**TASK TO COMPLETE**: Restate the entries below word for word, leaving nothing out.

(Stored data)
=== Begin Enclosure ===

* Fe2Co2PtNi (space group P4mm): EAM (force field) K_0 204 GPa
* VS2, sheet: PBEsol work function φ 6.10 eV
* monoclinic ordered Ge1.5Si1.5N4 (space group Pm, No. 6), (100) in-plane biaxial strain of +1%: PBE cell parameter a 7.868 angstrom, unit cell dimension b 3.055 angstrom, lattice constant c 8.002 angstrom, density 4.135 g cm⁻³, average distance from each atom to its closest neighbor 1.784 angstrom, smallest first-neighbour distance of germanium 1.840 angstrom
* monoclinic intermetallic MoTiAgAl6 (space group P2, No. 3), pressurized to 7.5 GPa: PBE cell parameter a 4.828 angstrom, unit cell dimension b 6.761 angstrom, lattice constant c 4.841 angstrom, density 4.981 g cm⁻³, average distance from each atom to its closest neighbor 2.619 angstrom
* tetragonal bismuth tantalate (BiTaO4) (space group I4_1/amd, No. 141): MACE-MPA-0 (machine-learned potential) average volume per atom 16.1 Å³/atom [experimental value: BiTaO4 (Pnna): volume = 13.72 Å³/atom (diffraction)]
* tetragonal intermetallic NiCuAl4 (space group P4/mmm, No. 123): MACE-MPA-0 (machine-learned potential) ΔE_f -0.22 eV per atom
* rhombohedral potassium yttrium sulfide KYS2 (space group R-3m, No. 166), +1.5% [11-20] uniaxial strain, lateral dimensions fixed: PBEsol theoretical bandgap energy 2.20 eV [experimental value: KYS2 (R-3m): band gap = 4.01 eV (doped, band edge in photoluminescence excitation)]
* orthorhombic tungsten chromium oxide WCrO6 (space group Amm2, No. 38): rev-vdW-DF2 average volume per atom 13.6 Å³/atom
* rhombohedral sodium niobium oxide (NaNbO3) (space group R3m, No. 160), (11-20) in-plane biaxial strain of +2.4%: PBE lattice constant c 7.139 angstrom, density 4.135 g cm⁻³, average distance from each atom to its closest neighbor 2.009 angstrom, smallest first-neighbour distance of sodium 2.515 angstrom, largest Na–ligand distance in the first coordination shell 2.595 angstrom, out-of-plane strain normal to (11-20) -1.733 % [experimental value: unstrained NaNbO3 (orthorhombic, Pbcm): density = 4.55 g/cm³]
* rhombohedral ordered Ge0.25Sn0.375Si0.375 (space group R3m, No. 160), pressurized to 2 GPa: PBE+D3(BJ) DOS(E_F) 0.028 states/eV per atom
* orthorhombic yttrium scandium indium nitride YScIn2N4 (space group Pmmm, No. 47), +3% axial strain in the [001] direction: PET-MAD-S 1.6 (machine-learned potential) frequency of the lowest Γ-point optical mode (negative values denote imaginary frequencies) 103.5 cm^-1
* anatase-type SnO2 (space group I41/amd): PBE average volume per atom 14.1 Å³/atom [experimental value: SnO2 (P42/mnm): volume = 11.91 Å³/atom (diffraction)]
* MnCo2Zn7O10 (space group P3m1): PBE+U maximum atom-resolved spin moment 4.540 μB
* beta-Zn2V2O7 (space group C2/m), +2% biaxial strain in the (010) plane: PBEsol largest Zn–ligand distance in the first coordination shell 2.336 angstrom, out-of-plane strain normal to (010) -2.432 %
* trigonal Cd3SSe2 (space group P3m1, No. 156): PBE ΔE_f -0.62 eV per atom
* trigonal Si3As4 (space group P31c, No. 159), (0001) in-plane biaxial strain of -1.2%: HSE03 theoretical bandgap energy 0.63 eV
* hexagonal hafnium niobium nitride HfNb5N6 (space group P-6m2, No. 187), +2.4% axial strain in the [11-20] direction: optB86b-vdW D(E) averaged from about 0.4 eV below to about 0.4 eV above E_F 0.255 states/eV per atom
* CuPt-ordered InAs0.5Sb0.5 (space group R3m, No. 160), (11-20) in-plane biaxial strain of +1.6%: PBEsol average volume per atom 32.1 Å³/atom
* trigonal beryllium zinc sulfide BeZnS2 (space group P3m1, No. 156): MACE-MPA-0 (machine-learned potential) K_0 79 GPa
* hexagonal vanadium mononitride (VN) (space group P6_3/mmc, No. 194), input structure in space group P63/mmc: r2SCAN (remark: doubtful: it includes the strain energy of another functional's geometry) ΔE_f -1.28 eV per atom [experimental value: VN (B1, Fm-3m): formation enthalpy = -217.3 kJ/mol]
* TaWTe4, sheet, -2% biaxial strain in its plane: LDA+SOC D(E) averaged from about 0.2 eV below to about 0.2 eV above E_F 0.633 states/eV per atom
* monoclinic ordered In0.375Ga0.625N (space group Pm, No. 6): PBEsol average volume per atom 12.8 Å³/atom
* rock-salt lithium chloride, (001) in-plane biaxial strain of -1%: PBEsol average volume per atom 16.0 Å³/atom [experimental value: unstrained LiCl (Fm-3m): volume = 17.00 Å³/atom (diffraction)]
* δ-molybdenum mononitride (space group P6_3mc, No. 186), (0001) in-plane biaxial strain of +1%: rev-vdW-DF2 D(E) averaged from about 0.4 eV below to about 0.4 eV above E_F 0.388 states/eV per atom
With RPBE//rev-vdW-DF2, we obtain for the loss of one O atom from adsorbed CHCHO to the W(110) surface, leaving C2H2* and O* a reaction barrier measured from the adsorbed reactant of 0.24 eV.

=== End Enclosure ===

**RESULT FOR THIS TASK**:
* Fe2Co2PtNi (space group P4mm): EAM (force field) K_0 204 GPa
* VS2, sheet: PBEsol work function φ 6.10 eV
* monoclinic ordered Ge1.5Si1.5N4 (space group Pm, No. 6), (100) in-plane biaxial strain of +1%: PBE cell parameter a 7.868 angstrom, unit cell dimension b 3.055 angstrom, lattice constant c 8.002 angstrom, density 4.135 g cm⁻³, average distance from each atom to its closest neighbor 1.784 angstrom, smallest first-neighbour distance of germanium 1.840 angstrom
* monoclinic intermetallic MoTiAgAl6 (space group P2, No. 3), pressurized to 7.5 GPa: PBE cell parameter a 4.828 angstrom, unit cell dimension b 6.761 angstrom, lattice constant c 4.841 angstrom, density 4.981 g cm⁻³, average distance from each atom to its closest neighbor 2.619 angstrom
* tetragonal bismuth tantalate (BiTaO4) (space group I4_1/amd, No. 141): MACE-MPA-0 (machine-learned potential) average volume per atom 16.1 Å³/atom [experimental value: BiTaO4 (Pnna): volume = 13.72 Å³/atom (diffraction)]
* tetragonal intermetallic NiCuAl4 (space group P4/mmm, No. 123): MACE-MPA-0 (machine-learned potential) ΔE_f -0.22 eV per atom
* rhombohedral potassium yttrium sulfide KYS2 (space group R-3m, No. 166), +1.5% [11-20] uniaxial strain, lateral dimensions fixed: PBEsol theoretical bandgap energy 2.20 eV [experimental value: KYS2 (R-3m): band gap = 4.01 eV (doped, band edge in photoluminescence excitation)]
* orthorhombic tungsten chromium oxide WCrO6 (space group Amm2, No. 38): rev-vdW-DF2 average volume per atom 13.6 Å³/atom
* rhombohedral sodium niobium oxide (NaNbO3) (space group R3m, No. 160), (11-20) in-plane biaxial strain of +2.4%: PBE lattice constant c 7.139 angstrom, density 4.135 g cm⁻³, average distance from each atom to its closest neighbor 2.009 angstrom, smallest first-neighbour distance of sodium 2.515 angstrom, largest Na–ligand distance in the first coordination shell 2.595 angstrom, out-of-plane strain normal to (11-20) -1.733 % [experimental value: unstrained NaNbO3 (orthorhombic, Pbcm): density = 4.55 g/cm³]
* rhombohedral ordered Ge0.25Sn0.375Si0.375 (space group R3m, No. 160), pressurized to 2 GPa: PBE+D3(BJ) DOS(E_F) 0.028 states/eV per atom
* orthorhombic yttrium scandium indium nitride YScIn2N4 (space group Pmmm, No. 47), +3% axial strain in the [001] direction: PET-MAD-S 1.6 (machine-learned potential) frequency of the lowest Γ-point optical mode (negative values denote imaginary frequencies) 103.5 cm^-1
* anatase-type SnO2 (space group I41/amd): PBE average volume per atom 14.1 Å³/atom [experimental value: SnO2 (P42/mnm): volume = 11.91 Å³/atom (diffraction)]
* MnCo2Zn7O10 (space group P3m1): PBE+U maximum atom-resolved spin moment 4.540 μB
* beta-Zn2V2O7 (space group C2/m), +2% biaxial strain in the (010) plane: PBEsol largest Zn–ligand distance in the first coordination shell 2.336 angstrom, out-of-plane strain normal to (010) -2.432 %
* trigonal Cd3SSe2 (space group P3m1, No. 156): PBE ΔE_f -0.62 eV per atom
* trigonal Si3As4 (space group P31c, No. 159), (0001) in-plane biaxial strain of -1.2%: HSE03 theoretical bandgap energy 0.63 eV
* hexagonal hafnium niobium nitride HfNb5N6 (space group P-6m2, No. 187), +2.4% axial strain in the [11-20] direction: optB86b-vdW D(E) averaged from about 0.4 eV below to about 0.4 eV above E_F 0.255 states/eV per atom
* CuPt-ordered InAs0.5Sb0.5 (space group R3m, No. 160), (11-20) in-plane biaxial strain of +1.6%: PBEsol average volume per atom 32.1 Å³/atom
* trigonal beryllium zinc sulfide BeZnS2 (space group P3m1, No. 156): MACE-MPA-0 (machine-learned potential) K_0 79 GPa
* hexagonal vanadium mononitride (VN) (space group P6_3/mmc, No. 194), input structure in space group P63/mmc: r2SCAN (remark: doubtful: it includes the strain energy of another functional's geometry) ΔE_f -1.28 eV per atom [experimental value: VN (B1, Fm-3m): formation enthalpy = -217.3 kJ/mol]
* TaWTe4, sheet, -2% biaxial strain in its plane: LDA+SOC D(E) averaged from about 0.2 eV below to about 0.2 eV above E_F 0.633 states/eV per atom
* monoclinic ordered In0.375Ga0.625N (space group Pm, No. 6): PBEsol average volume per atom 12.8 Å³/atom
* rock-salt lithium chloride, (001) in-plane biaxial strain of -1%: PBEsol average volume per atom 16.0 Å³/atom [experimental value: unstrained LiCl (Fm-3m): volume = 17.00 Å³/atom (diffraction)]
* δ-molybdenum mononitride (space group P6_3mc, No. 186), (0001) in-plane biaxial strain of +1%: rev-vdW-DF2 D(E) averaged from about 0.4 eV below to about 0.4 eV above E_F 0.388 states/eV per atom
With RPBE//rev-vdW-DF2, we obtain for the loss of one O atom from adsorbed CHCHO to the W(110) surface, leaving C2H2* and O* a reaction barrier measured from the adsorbed reactant of 0.24 eV.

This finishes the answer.